Provably Fast Finite Particle Variants of SVGD via Virtual Particle Stochastic Approximation

Part of Advances in Neural Information Processing Systems 36 (NeurIPS 2023) Main Conference Track

Bibtex Paper Supplemental

Authors

Aniket Das, Dheeraj Nagaraj

Abstract

Stein Variational Gradient Descent (SVGD) is a popular particle-based variational inference algorithm with impressive empirical performance across various domains. Although the population (i.e, infinite-particle) limit dynamics of SVGD is well characterized, its behavior in the finite-particle regime is far less understood. To this end, our work introduces the notion of *virtual particles* to develop novel stochastic approximations of population-limit SVGD dynamics in the space of probability measures, that are exactly realizable using finite particles. As a result, we design two computationally efficient variants of SVGD, namely VP-SVGD and GB-SVGD, with provably fast finite-particle convergence rates. Our algorithms can be viewed as specific random-batch approximations of SVGD, which are computationally more efficient than ordinary SVGD. We show that the $n$ particles output by VP-SVGD and GB-SVGD, run for $T$ steps with batch-size $K$, are at-least as good as i.i.d samples from a distribution whose Kernel Stein Discrepancy to the target is at most $O(\tfrac{d^{1/3}}{(KT)^{1/6}})$ under standard assumptions. Our results also hold under a mild growth condition on the potential function, which is much weaker than the isoperimetric (e.g. Poincare Inequality) or information-transport conditions (e.g. Talagrand's Inequality $\mathsf{T}_1$) generally considered in prior works.
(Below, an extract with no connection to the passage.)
Simulation summary

[transition-state theory on r2SCAN+rVV10] SiOCH model surface of methylated a-SiO2 (2.8 Si-CH3/nm², 1.4 OH/nm²), reaction O-H* + Ru(EtCp)2 → O-Ru(EtCp)* + EtCpH (Ru(EtCp)2 = bis(ethylcyclopentadienyl)ruthenium) at a full inhibitor layer of tris(dimethylamino)(methyl)silane (bound by SiMe(NMe2)3 + H* → SiC5H15N2* + C2H7N; 0.7 per nm²), 1.45 nm² periodic slab, gas held at 10 Pa (remark: not checked against measurements; one patch of a glass that a learned potential made; the slab may have a lower form; with estimated vibrations): base-10 logarithm of the product desorption rate constant in s⁻¹ at 250 °C = 5.8, log10 of the reactive sticking probability at 250 °C = -23.7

As a corollary, we analyze the convergence of the empirical measure (of the particles output by VP-SVGD and GB-SVGD) to the target distribution and demonstrate a **double exponential improvement** over the best known finite-particle analysis of SVGD. Beyond this, our results present the **first known oracle complexities for this setting with polynomial dimension dependence**, thereby completely eliminating the curse of dimensionality exhibited by previously known finite-particle rates.